Few states make a specific appropriation to districts for the purposes of purchasing instructional materials and/or technology. South Carolina, Florida, and Texas are among the states that do.
In Texas, the funds for the Instructional Materials Allotment (IMA) begin at the Permanent School Fund (PSF), which was created by the legislature in 1854 with a $2 million appropriation for the benefit of Texas public schools. By the end of the 2013 fiscal year, the market value of the PSF exceeded $33 billion.
Shortly before the beginning of each biannual legislative session, the State Board of Education (SBOE) determines the annual distribution (or “payout”) from the PSF to the Available School Fund (ASF) for each of the subsequent two budget years. The SBOE sets aside half of this distribution for the Instructional Materials Fund (IMF). The legislature determines the amount of the distribution that is ultimately appropriated for the IMF.
The money in the IMF is used for several different instructional materials-related expenses, such as the cost of shipping adopted instructional materials to districts. The largest portion of the IMF, though, goes to the Instructional Materials Allotment (IMA). The commissioner determines the amount of the annual, per-student allocation from the IMA based on the amount of money available in the IMF. For the 2014-2015 school year, approximately 96% of the IMF was used for the IMA.

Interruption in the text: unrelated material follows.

Simulation summary

When PbSi$_4$C$_5$ (space group No. 82) is calculated with HSE06 (remark: doubtful: it includes the strain energy of another functional's geometry), the ΔH$_f$ is 0.11 eV per atom. When GaAl$_3$AsSb$_3$ (space group No. 160) is calculated with r²SCAN+D4+SOC (remark: doubtful: it includes the strain energy of another functional's geometry), the ΔH$_f$ is -0.29 eV per atom. When Hf$_4$AsGaN$_2$ (space group No. 187) is calculated with PBEsol, the ΔH$_f$ is -1.29 eV per atom. We ran vdW-DF-cx on InAl$_5$P$_3$N$_3$ (space group No. 156) and found that its ΔH$_f$ is -0.64 eV per atom. We ran SevenNet-0 (machine-learned potential) on PdIn$_2$ (space group No. 140) and found that its ΔH$_f$ is -0.42 eV per atom. When MgY$_2$O$_4$ (space group No. 74) is calculated with BEEF-vdW, the ΔH$_f$ is -3.31 eV per atom. When In4Al3As2P5 (space group R3m) is calculated with r2SCAN, the ΔH$_f$ is -0.49 eV per atom. When Sc3GaO (space group Pm-3m) is calculated with HSE06 (remark: doubtful: it includes the strain energy of another functional's geometry), the ΔH$_f$ is -1.57 eV per atom.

The ability to trace the flow of IM funds from their source to the local education agencies (LEAs) not only makes for an informed electorate, but also allows those who depend on those funds to estimate future IM allotments and plan for upcoming IM purchases.
In estimating forthcoming allotments and planning for future purchases, however, LEAs should be bear in mind that as funds flow from their source, they pass through the capitol building, and, by the power of appropriation, the state legislature has the final word on the funding of instructional materials.